Value Iteration in Gridworld Example

Note

Some of the figures quote utility - this is synonymous to value

  • To solve the non-linear equations for \(v^{*}(s)\) we use an iterative approach.
  • Steps:
    • Initialize estimates for the utilities of states with arbitrary values: \(v(s) \leftarrow 0 \forall s \epsilon S\)
    • Next use the iteration step below which is also called Bellman Update:

\[v_{t+1}(s) \leftarrow R(s) + \gamma \underset{a}{ \max} \left[ \sum_{s^{'}} P(s^{'}| s,a) v_t(s^{'}) \right] \forall s \epsilon S\]

This step is repeated and updated
  • Let us apply this to the maze example. Assume that \(\gamma = 1\)

val-iter-initial

Initialize value estimates to \(0\)

Value Iteration

  • Next we want to apply Bellman Update: \[v_{t+1}(s) \leftarrow R(s) + \gamma \max_{a} \left[\sum_{s^\prime} P(s^\prime | s,a)v_t(s^\prime) \right] \forall s \epsilon S\]
  • Since we are taking \(\max\) we only need to consider states whose next states have a positive utility value.
  • For the remaining states, the utility is equal to the immediate reward in the first iteration.

States to consider for value iteration

Value Iteration (t=0)

\[ v_{t+1}(s_{33}) = R(s_{33}) + \gamma \max_a \left[\sum_{s^{'}} P(s^{'}| s_{33},a)v(s^{'}) \right] \forall s \in S \]

\[ v_{t+1}(s_{33}) = -0.04 + \max_a \left[ \sum_{s'} P(s'| s_{33},\uparrow) v_t(s'), \sum_{s'} P(s'| s_{33},\downarrow)v_t(s'), \sum_{s'} P(s'| s_{33},\rightarrow) v_t(s'), \sum_{s'} P(s'| s_{33}, \leftarrow)v_t(s') \right]\]

\[v_{t+1}(s_{33}) = -0.04 + \sum_{s^{'}} P(s^{'}| s_{33},\rightarrow) v_t(s^\prime) \]

\[v_{t+1}(s_{33}) = -0.04 + P(s_{43}|s_{33},\rightarrow)v(s_{43})+P(s_{33}|s_{33},\rightarrow)v(s_{33})+P(s_{32}|s_{33},\rightarrow)v_t(s_{32}) \]

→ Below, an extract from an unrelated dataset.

# Predictions of a model fitted to DFT for possibly hypothetical materials (not calculations)

According to ML-r²SCAN, NiRuP in Cm has a 700–1350 nm absorption cross section per volume of a sphere in water in the small-particle limit of 4.69 μm²/μm³. At the ML-r²SCAN level, La6PtSi2 in Immm shows a 700–1350 nm absorption cross section per volume of a sphere in water in the small-particle limit of 4.97 μm²/μm³. At the ML-r²SCAN level, Ca$_3$MnCu$_3$Sb$_2$ in I$\bar{4}$m2, no. 119 shows a 700–1350 nm absorption cross section per volume of a sphere in water in the small-particle limit of 4.25 μm²/μm³. At the ML-r²SCAN level, Rh2GaZn4 in R-3m shows a 700–1350 nm absorption cross section per volume of a sphere in water in the small-particle limit of 4.71 μm²/μm³. According to ML-r²SCAN, Ba2AgAl in P21/m has a 700–1350 nm absorption cross section per volume of a sphere in water in the small-particle limit of 7.00 μm²/μm³. At the ML-r²SCAN level, YZrSb4Pt4 in R3m shows a 700–1350 nm absorption cross section per volume of a sphere in water in the small-particle limit of 5.11 μm²/μm³. At the ML-r²SCAN level, Au$_7$Bi in C2/m, no. 12 shows a 700–1350 nm absorption cross section per volume of a sphere in water in the small-particle limit of 3.03 μm²/μm³. At the ML-r²SCAN level, Zr$_2$CuHf$_3$ in Cmmm, no. 65 shows a 700–1350 nm absorption cross section per volume of a sphere in water in the small-particle limit of 4.10 μm²/μm³. At the ML-r²SCAN level, SrRe in Imma, no. 74 shows a 700–1350 nm absorption cross section per volume of a sphere in water in the small-particle limit of 7.29 μm²/μm³. According to ML-r²SCAN, Ca2Rh3NiAs4 in P-4m2 has a 700–1350 nm absorption cross section per volume of a sphere in water in the small-particle limit of 6.48 μm²/μm³. According to ML-r²SCAN, Mg$_9$Cu$_3$Ge$_{12}$Ir$_8$ in Cmcm, no. 63 has a 700–1350 nm absorption cross section per volume of a sphere in water in the small-particle limit of 6.06 μm²/μm³. According to ML-r²SCAN, ScMgSn in P63/mmc has a 700–1350 nm absorption cross section per volume of a sphere in water in the small-particle limit of 5.90 μm²/μm³. According to ML-r²SCAN, YRhAl$_3$ in I4mm, no. 107 has a 700–1350 nm absorption cross section per volume of a sphere in water in the small-particle limit of 4.78 μm²/μm³. At the ML-r²SCAN level, NbV6W2 in P-3m1 shows a 700–1350 nm absorption cross section per volume of a sphere in water in the small-particle limit of 4.12 μm²/μm³. According to ML-r²SCAN, Hf$_4$Pd$_3$Sc in Pmmm, no. 47 has a 700–1350 nm absorption cross section per volume of a sphere in water in the small-particle limit of 4.86 μm²/μm³. At the ML-r²SCAN level, CoW2 in Fm-3m shows a 700–1350 nm absorption cross section per volume of a sphere in water in the small-particle limit of 3.61 μm²/μm³. At the ML-r²SCAN level, La2NiGe8 in P4/mmm shows a 700–1350 nm absorption cross section per volume of a sphere in water in the small-particle limit of 2.75 μm²/μm³. At the ML-r²SCAN level, YIn7 in Fm-3m shows a 700–1350 nm absorption cross section per volume of a sphere in water in the small-particle limit of 1.63 μm²/μm³. According to ML-r²SCAN, HfNb2 in C2/m has a 700–1350 nm absorption cross section per volume of a sphere in water in the small-particle limit of 3.69 μm²/μm³. According to ML-r²SCAN, NbMn in Imma, no. 74 has a 700–1350 nm absorption cross section per volume of a sphere in water in the small-particle limit of 3.30 μm²/μm³. At the ML-r²SCAN level, SrGe$_{10}$Zn$_2$ in Fmmm, no. 69 shows a 700–1350 nm absorption cross section per volume of a sphere in water in the small-particle limit of 2.65 μm²/μm³. At the ML-r²SCAN level, ScTa$_2$Ru$_2$ in Cmcm, no. 63 shows a 700–1350 nm absorption cross section per volume of a sphere in water in the small-particle limit of 3.61 μm²/μm³. At the ML-r2SCAN+rVV10 level, La$_4$SiAlTe$_2$ in P2/m, no. 10 shows a 700–1350 nm absorption cross section per volume of a sphere in water in the small-particle limit of 9.1 μm²/μm³. At the ML-r²SCAN level, Mo$_3$PC$_5$ in I4/mcm, no. 140 shows a 700–1350 nm absorption cross section per volume of a sphere in water in the small-particle limit of 4.19 μm²/μm³.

\[v_{t+1}(s_{33}) = -0.04 + 0.8 \times 1 + 0.1 \times 0 + 0.1 \times 0 = 0.76 \]

Value Iteration (t=1)

val-iter-step2

(A) Initial utility estimates for iteration 2. (B) States with next state positive utility

\[v_{t+1}(s_{33}) = -0.04 + P(s_{43}|s_{33},\rightarrow)v_t(s_{43})+P(s_{33}|s_{33},\rightarrow)v_t(s_{33}) +P(s_{32}|s_{33},\rightarrow)v_t(s_{32}) \]

\[v_{t+1}(s_{33}) = -0.04 + 0.8 \times 1 + 0.1 \times 0.76 + 0.1 \times 0 = 0.836\]

\[v_{t+1}(s_{23}) = -0.04 + P(s_{33}|s_{23},\rightarrow)v_t(s_{23})+P(s_{23}|s_{23},\rightarrow)v_t(s_{23}) = -0.04 + 0.8 \times 0.76 = 0.568\]

\[v_{t+1}(s_{32}) = -0.04 + P(s_{33}|s_{32},\uparrow)v_t(s_{33})+P(s_{42}|s_{32},\uparrow)v_t(s_{42}) +P(s_{32}|s_{32},\uparrow)v_t(s_{32})\] \[v_{t+1}(s_{32}) = -0.04 + 0.8 \times 0.76 + 0.1 \times -1 + 0.1 \times 0= 0.468\]

Value Iteration (t=2)

val-iter-step3

(A)Initial utility estimates for iteration 3. (B) States with next state positive utility

  • Information propagates outward from terminal states and eventually all states have correct value estimates
  • Notice that \(s_{32}\) has a lower utility compared to \(s_{23}\) due to the red oval state with negative reward next to \(s_{32}\)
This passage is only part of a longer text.